13 May 2014 News

Casualty drives growth at Tokio Millennium Re; targets Europe

Tokio Millennium Re, the reinsurance subsidiary of Tokio Marine, posted solid growth and profits in 2013 driven by its expansion into non-catastrophe business. Its CEO warned of a tough year ahead for reinsurance but said its recent move to Zurich should open doors in Europe.

The company’s 2013 gross written premiums were $897.2 million compared with $829.3 million in 2012 – an increase of 8 percent. It said this also reflected its efforts to rebalance and diversify its portfolio by expanding the non-catastrophe side of its business.

“Our top line growth in 2013 was driven by our non-catastrophe book, which includes US excess casualty, non-standard auto and specialty casualty. In addition, our geographic diversification through our continental Europe and Australia operations aided our top line growth,” the company said.

It made a net profit of $140 million in 2013 compared with $123.6 million in 2012. Its combined ratio was 83 percent and its return on average shareholder’s equity was 11.6 percent.
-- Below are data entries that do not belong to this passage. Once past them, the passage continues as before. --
Simulation summary

With r2SCAN+rVV10 shifted to the HSE06 gap, we obtain for HgCd3S4 (No. 215) a long-wavelength index of refraction of 2.42, an optical dielectric constant of 5.88, an optical constant n at 589 nm of 2.64, an energy at which direct absorption first reaches 1 per micrometre of 1.68 eV, a theoretical absorption edge offset above Eg of 0.02 eV and an energy at which direct absorption first reaches 10 per micrometre of 2.90 eV.
Calculations on CsTl2IF2 (No. 11) with r2SCAN shifted to the HSE06 gap+SOC yield a long-wavelength index of refraction of 2.03, an optical dielectric constant of 4.13, an optical constant n at 589 nm of 2.13, an optical birefringence (λ → ∞) of 0.119, a birefringence value (Δn) at λ = 589 nm of 0.161 and a Vd of 13.
In the lab, LaPO4 (monazite, P21/c) shows a refractive index of 1.787 (at 589 nm, middle principal value). With r2SCAN shifted to the HSE06 gap, we obtain for LaPO4 (No. 88) a long-wavelength index of refraction of 1.78, an optical dielectric constant of 3.18, an optical constant n at 589 nm of 1.80, an optical birefringence (λ → ∞) of 0.003, a birefringence value (Δn) at λ = 589 nm of 0.003 and a Vd of 69.
Calculations on SrBiF5 (C2/c) with r2SCAN shifted to the HSE06 gap+SOC yield a long-wavelength index of refraction of 1.72, an optical dielectric constant of 2.95, an optical constant n at 589 nm of 1.75, an optical birefringence (λ → ∞) of 0.031, a birefringence value (Δn) at λ = 589 nm of 0.031 and a Vd of 37.
Calculations on Ba3Sc2MoO9 (No. 164) with r2SCAN shifted to the HSE06 gap yield a long-wavelength index of refraction of 2.18, an optical dielectric constant of 4.75, an optical constant n at 589 nm of 2.26, an optical birefringence (λ → ∞) of 0.006, a birefringence value (Δn) at λ = 589 nm of 0.004 and a Vd of 18.
With r2SCAN+rVV10 shifted to the HSE06 gap, we obtain for Tl2TeBr2Cl4 (No. 87) a long-wavelength index of refraction of 2.29, an optical dielectric constant of 5.25, an optical constant n at 589 nm of 2.45, an optical birefringence (λ → ∞) of 0.130, a birefringence value (Δn) at λ = 589 nm of 0.213 and a Vd of 9.5.
With r2SCAN+rVV10 shifted to the HSE06 gap, we obtain for CdSbI (No. 11) a long-wavelength index of refraction of 2.69, an optical dielectric constant of 7.25, an optical constant n at 589 nm of 3.07, an optical birefringence (λ → ∞) of 0.116, a birefringence value (Δn) at λ = 589 nm of 0.166 and an energy at which direct absorption first reaches 1 per micrometre of 1.40 eV.
Calculations on BaPbO2 (No. 14) with r2SCAN shifted to the HSE06 gap yield a long-wavelength index of refraction of 2.24, an optical dielectric constant of 5.04, an optical constant n at 589 nm of 2.37, an optical birefringence (λ → ∞) of 0.042, a birefringence value (Δn) at λ = 589 nm of 0.037 and a Vd of 12.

{"formula": "1T-PtTe2", "xc": "rev-vdW-DF2", "lowest optical-branch frequency at the BZ center (negative for an imaginary mode) [cm^-1]": 107.1}
{"formula": "B4Sb3P", "sg": "P-43m", "xc": "HSE03", "theoretical Eg^dir [eV]": 1.255}
{"formula": "MgCd", "sg": "P3m1", "case": "(0001)-plane biaxial strain: +1.5%", "xc": "PBE", "remark": "doubtful", "strain energy [meV per atom]": 1.977}
{"formula": "SnO", "sg": "Fm-3m", "xc": "LDA", "remark": "doubtful: it includes the strain energy of another functional's geometry", "energy relative to the Cmce phase [meV per atom]": 337.0}
{"formula": "PbSiC2", "sg": "R3m", "case": "(0001)-plane biaxial strain: -3%", "xc": "PBE0@PBE", "theoretical electronic band gap [eV]": 1.6}
{"formula": "PtFe2O4", "sg": "Imma", "xc": "PBE+U", "length of lattice vector a [Å]": 6.041, "b lattice parameter [Å]": 6.321, "c-axis length [Å]": 8.828}
{"formula": "Pb3C2Ge", "sg": "Cm", "xc": "PET-OMat-S (machine-learned potential)", "lowest optical-branch frequency at the BZ center (negative for an imaginary mode) [cm^-1]": 27.66}
{"formula": "La2YAlO6", "sg": "Pm", "xc": "SevenNet-l3i5 (machine-learned potential)", "E_f [eV atom⁻¹]": -3.3}
{"formula": "Tl3Al3P3SbAs2", "sg": "P31m", "case": "external pressure of 8 GPa", "xc": "PBEsol", "volume change [%]": -9.852}
{"formula": "CdGeSb2Se5", "sg": "P3m1", "case": "+1% biaxial strain in the (0001) plane", "xc": "rev-vdW-DF2", "strain component in the direction normal to (0001) [%]": -1.087}
{"formula": "AlGaP2", "sg": "P-4m2", "case": "(001)-plane biaxial strain: -2%", "xc": "PBEsol", "electron effective mass m* [mₑ]": 0.35}
{"formula": "Ru2Co5Ni", "sg": "P4/mmm", "xc": "r2SCAN", "remark": "doubtful: it includes the strain energy of another functional's geometry", "E_f [eV atom⁻¹]": 0.2}
{"formula": "NaLaBi", "sg": "I4/mmm", "xc": "MACE-MPA-0 (machine-learned potential)", "Hill-averaged shear modulus GH [GPa]": 12.91, "Young's modulus (Voigt–Reuss–Hill average) [GPa]": 32.84, "elastic constant C11 [GPa]": 42.54, "elastic constant C12 [GPa]": 10.62, "elastic constant C13 [GPa]": 14.67, "elastic constant C33 [GPa]": 53.01}
{"formula": "B3 BeSe", "xc": "PBEsol", "remark": "without LO-TO splitting", "highest Γ-point phonon frequency [cm^-1]": 509, "experiment": "BeSe (F-43m): highest zone-centre phonon 501 cm⁻¹ (film, Raman scattering)"}
{"formula": "LaBiAl2O6", "sg": "P42/mcm", "xc": "PBEsol", "V/N [Å³ per atom]": 11}
{"formula": "La2ScYO6", "sg": "P4/mmm", "xc": "MACE-MPA-0 (machine-learned potential)", "lowest optical-branch frequency at the BZ center (negative for an imaginary mode) [cm^-1]": -238.6}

“We achieved these results in what continues to be a challenging environment for the reinsurance industry. The market experienced further softening as increased capacity forced reinsurance rates down, while at the same time interest rates remained at historically low levels. It is often said that the better companies distinguish themselves in these conditions. At Tokio Millennium Re, we believe our analytical and technical approach to risk selection will prove us to be among those better companies,” the business said.

Tatsuhiko Hoshina, group chief executive of Tokio Millennium Re, also commented on the company’s recent shift of its global headquarters from Bermuda to Zurich, Switzerland. He said that the business is now focused on building a client base in Europe but he acknowledged that breaking down long-term historic relationships would be tough.
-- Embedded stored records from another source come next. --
Hg2Cd (P6/mmm, hexagonal)
functional: r²SCAN
calculated VBM–CBM gap: 0.00 eV

arsenopyrite (FeAsS), temperature: 300, grain: 50
functional: r²SCAN
r2SCAN lattice thermal conductivity for 50 nm grains normalized to the bulk value at room temperature: 37 %

zinc-blende HgO, temperature: 300, doping: 20
functional: a constant relaxation time in r2SCAN with spin-orbit coupling
constant-relaxation-time thermoelectric power for 10²⁰ electrons/cm³ at room temperature: -231 μV K⁻¹
constant-relaxation-time thermoelectric power for 10²⁰ holes/cm³ at room temperature: 289 μV K⁻¹

ScNi2Si2 (I4/mmm, tetragonal)
functional: r²SCAN
phonon-limited resistivity at room temperature along the most conductive direction (r2SCAN): 11.01 μΩ cm
ρ_max/ρ_min over crystal directions in r2SCAN: 1.88
phonon-limited resistivity at 77 K from the Ziman formula (r2SCAN): 1.99 μΩ cm
temperature coefficient of the phonon-limited resistivity at room temperature in r2SCAN: 0.387 % per K
r2SCAN Drude scattering time τ at room temperature: 11.6 fs
intraband plasma energy at the r2SCAN level: 5.12 eV

Pd2OBr2 (I41/amd)
functional: HSE06+D3
calculated VBM–CBM gap: 1.69 eV

Th3IrAl5 (P-62m)
functional: r²SCAN
atomic volume: 22.1 Å^3/atom

Th2Pd (I4/mcm)
functional: r²SCAN
ρ(300 K): 51.0 μΩ cm

TaNbC2 (P6_3/mmc, hexagonal)
functional: r²SCAN
ρ(300 K): 43.4 μΩ cm

Sc3Mg5Cu5Sn8 (R3m)
functional: r²SCAN
hyperbolic bandwidth: 0.00 eV
CIE 1976 a,b chroma: 3
CIELAB L*: 75
red–green coordinate a*: -3
b* color value (+ yellow, − blue): -2
lowest principal plasma energy: 2.83 eV

Th4PdAg (I422, tetragonal)
functional: r²SCAN
magnetic moment per atom: 0.00 μ_B/atom

KI5O13 (C2, monoclinic)
functional: r2SCAN+rVV10
bulk elastic modulus: 27 GPa

Li3VF6 (Pna21)
functional: r2SCAN+U
formation energy: -3.20 eV atom⁻¹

“We see great potential in the European market, but in the past, that potential has been difficult to capitalise on. Traditionally, European companies are very loyal to their reinsurers and prefer to give their business to those who are based in Europe. This is particularly true of small to mid-sized companies – Tokio Millennium Re’s target market.

“The decision to move our headquarters to Switzerland supports our ongoing European marketing efforts. We strive to develop long term relationships with our clients, and believe that being closer to clients, with our head office in Europe, will enable us to do exactly that,” he said.

He also said the Zurich move would make it easier to expand into the US market. He reiterated that he anticipates that the company will have a US presence by the end of the first half of 2014.